Floyd Landis' defence lawyer Maurice Suh has said he's disappointed with the outcome of his clients Court of Arbitration for Sport (CAS) appeal. CAS announced yesterday that it had ruled against the USA cyclist, which will see his original ban to January 30, 2009 stand and him pay $100,000 USD in legal costs to the United States Anti-Doping Agency.
"We are very disappointed in the result," Suh told Cyclingnews. "The evidence strongly supports Floyd's innocence. We maintain that the French laboratory's work violated proper procedures and that these violations were not simply technical in nature. They resulted in the inaccurate findings at the heart of this case."
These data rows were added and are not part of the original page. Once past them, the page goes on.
# Neural-network predictions for real and hypothetical materials (not simulated directly)

monoclinic CsScTa2Te2Se6O6 (Pm, monoclinic) / ML-DD-r2SCANH / bandgap difference (lowest direct − fundamental, DD-r2SCANH) 0.062 eV
trigonal ScHgPSe (P3m1, trigonal) / ML-DD-r2SCANH with spin-orbit coupling / bandgap difference (lowest direct − fundamental, DD-r2SCANH) 0.518 eV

{"formula": "C16H28N2O4", "sg": "P-1", "xc": "ML-r2SCAN+rVV10, without spin-orbit coupling, over all directions", "conduction-band effective mass [m_0]": 6.4}
{"formula": "C11H9ClN2O2", "sg": "P-1", "xc": "ML-r2SCAN+rVV10", "conduction-band effective mass [m_0]": 6.8}
{"formula": "KMnHP3O10", "sg": "C2/c", "xc": "ML-r2SCAN+U", "conduction-band effective mass [m_0]": 1.89}
{"formula": "CuFeRh2O5", "sg": "Cmcm", "xc": "ML-r2SCAN+U", "conduction-band effective mass [m_0]": 7.5}
{"formula": "FrBiCdBr6", "sg": "P312", "xc": "ML-r2SCAN+rVV10", "conduction-band effective mass [m_0]": 1.15}
{"formula": "BaCaMn2O6", "sg": "P6_3/mmc", "xc": "ML-r2SCAN+U", "conduction-band effective mass [m_0]": 2.48}
{"formula": "Li2GaAlO4", "sg": "Pmn2_1", "xc": "ML-r²SCAN", "conduction-band effective mass [m_0]": 0.45}
{"formula": "LiYS2", "sg": "R-3m", "xc": "ML-r²SCAN", "conduction-band effective mass [m_0]": 0.51}
{"formula": "C11H17ClO2", "sg": "P2_1", "xc": "ML-r2SCAN+rVV10", "conduction-band effective mass [m_0]": 6.6}
{"formula": "C7H6CuIN4", "sg": "P-1", "xc": "ML-r2SCAN+rVV10", "conduction-band effective mass [m_0]": 5.9}
{"formula": "Ti3MnO8", "sg": "P-4m2", "xc": "ML-r²SCAN", "conduction-band effective mass [m_0]": 1.23}
{"formula": "C6H8P2O2", "sg": "P-1", "xc": "ML-r2SCAN+rVV10", "conduction-band effective mass [m_0]": 2.73}
{"formula": "SnV2Br6", "sg": "C2/m", "xc": "ML-r2SCAN+rVV10", "conduction-band effective mass [m_0]": 1.16}
{"formula": "Bi5TiNbMoO15", "sg": "C2", "xc": "ML-r²SCAN", "conduction-band effective mass [m_0]": 1.93}
{"formula": "Y2W3O12", "sg": "Cmm2", "xc": "ML-r²SCAN", "conduction-band effective mass [m_0]": 1.98}
{"formula": "KOsH2Cl8", "sg": "P-1", "xc": "ML-r2SCAN+rVV10", "conduction-band effective mass [m_0]": 11.4}
{"formula": "Sr3Sc2O5Br2", "sg": "I4/mmm", "xc": "ML-r²SCAN", "conduction-band effective mass [m_0]": 0.69}
{"formula": "Ba5Re3O15(NO3)", "sg": "P63cm", "xc": "ML-r²SCAN", "conduction-band effective mass [m_0]": 23.6}
{"formula": "Mn5Zn6Cr5Pb4O20", "sg": "Fdd2", "xc": "ML-r2SCAN+U", "conduction-band effective mass [m_0]": 0.67}
{"formula": "RbSc5Se8", "sg": "C2/m", "xc": "ML-r2SCAN+rVV10", "conduction-band effective mass [m_0]": 0.93}
{"formula": "SrIn2AsP", "sg": "P6_3mc", "xc": "ML-r2SCAN+rVV10", "conduction-band effective mass [m_0]": 0.087}
{"formula": "PtZnAl4As4", "sg": "I-4", "xc": "ML-r²SCAN", "conduction-band effective mass [m_0]": 0.42}
{"formula": "Ca5Sb2As", "sg": "Pnma", "xc": "ML-r2SCAN+rVV10", "conduction-band effective mass [m_0]": 0.74}
{"formula": "Ag6CdO4", "sg": "P4_2/nmc", "xc": "ML-r²SCAN", "conduction-band effective mass [m_0]": 0.66}
{"formula": "RaZn5O6", "sg": "C2/m", "xc": "ML-r²SCAN", "conduction-band effective mass [m_0]": 0.261}
{"formula": "CsFeWCl4O3", "sg": "C2", "xc": "ML-r2SCAN+U+rVV10", "conduction-band effective mass [m_0]": 16.7}
{"formula": "C14H14F6N2O6S2", "sg": "P-1", "xc": "ML-r2SCAN+rVV10", "conduction-band effective mass [m_0]": 6.6}
{"formula": "YSI", "sg": "Pnma", "xc": "ML-r2SCAN+rVV10", "conduction-band effective mass [m_0]": 1.03}
{"formula": "TlPtMoF6", "sg": "Imma", "xc": "ML-r2SCAN+U", "conduction-band effective mass [m_0]": 1.64}
{"formula": "Ba6MnSn4HgO18", "sg": "C2/m", "xc": "ML-r2SCAN+U", "conduction-band effective mass [m_0]": 2.23}
{"formula": "Nb3Se5Br7", "sg": "P2_1/m", "xc": "ML-r2SCAN+rVV10", "conduction-band effective mass [m_0]": 2.60}
{"formula": "P8H18N2NiSn2", "sg": "Pc", "xc": "ML-r2SCAN+rVV10", "conduction-band effective mass [m_0]": 1.38}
# Properties predicted by machine learning for known or invented materials

With ML-DFT (r2SCAN), we obtain for InHSeS(110) [I-42d] a surface formation energy of 0.29 J/m^2.
Calculations on the (212) surface of Sc12Ti5N18 [P-1] with ML-DFT (r2SCAN) yield a surface formation energy of 1.32 J/m^2.
Calculations on Ir<sub>8</sub>Ga<sub>2</sub>In<sub>5</sub>MgY<sub>3</sub>(10-12) [P-31m] with ML-DFT (r2SCAN) yield a surface formation energy of 1.40 J/m^2.
With ML-r²SCAN+rVV10, we obtain for a (211) slab of germanium(IV) sulfide (GeS<sub>2</sub>) [I-43m] a surface formation energy of 0.47 J/m^2.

Task: estimate the ML-r2SCAN+rVV10 on a learned potential's paths result for Mg vacancy hopping in Mg3CdSe4 (P4/mcc) (ion charge: 2, path: the easiest).
Answer: migration energy 0.73 eV

Q: What does ML-GGA-PBEsol give for CaMgCdP2 (P21/m)?
A: The K_0 is 58 GPa.

Task: estimate the ML-r²SCAN result for ZnGe2O5 (Cmcm).
Answer: high-frequency dielectric constant ε_∞ 3.69

Task: estimate the ML-r2SCAN+rVV10 result for Ta(110) on NbO(110) (niobium monoxide structure) (remark: this method failed a lab check).
Answer: work of separation 3.87 J m⁻²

Switzerland-based CAS panel said it concluded from the evidence presented that the "presence of exogenous testosterone or its precursors or metabolites in Floyd Landis' sample proved that he violated the anti-doping rules of the UCI [International Cycling Union]." A statement released by the organisation said the laboratory at the centre of Landis' case "benefits from the presumption that it conducted sample analysis in accordance with international laboratory standards."
"CAS's decision, which does not give credence to these violations, does little to require that laboratories and anti-doing agencies are held to the same high standards as are athletes," added Gibson Dunn partner Suh.
While the CAS finding exhausts Landis' appeal options within the sporting arena, Landis said he would be investigating his legal options following the announcement. If Landis chose to continue his pursuit of the matter, he is able to appeal CAS' decision with the Swiss Federal Court or commence civil suits against the parties involved with the case.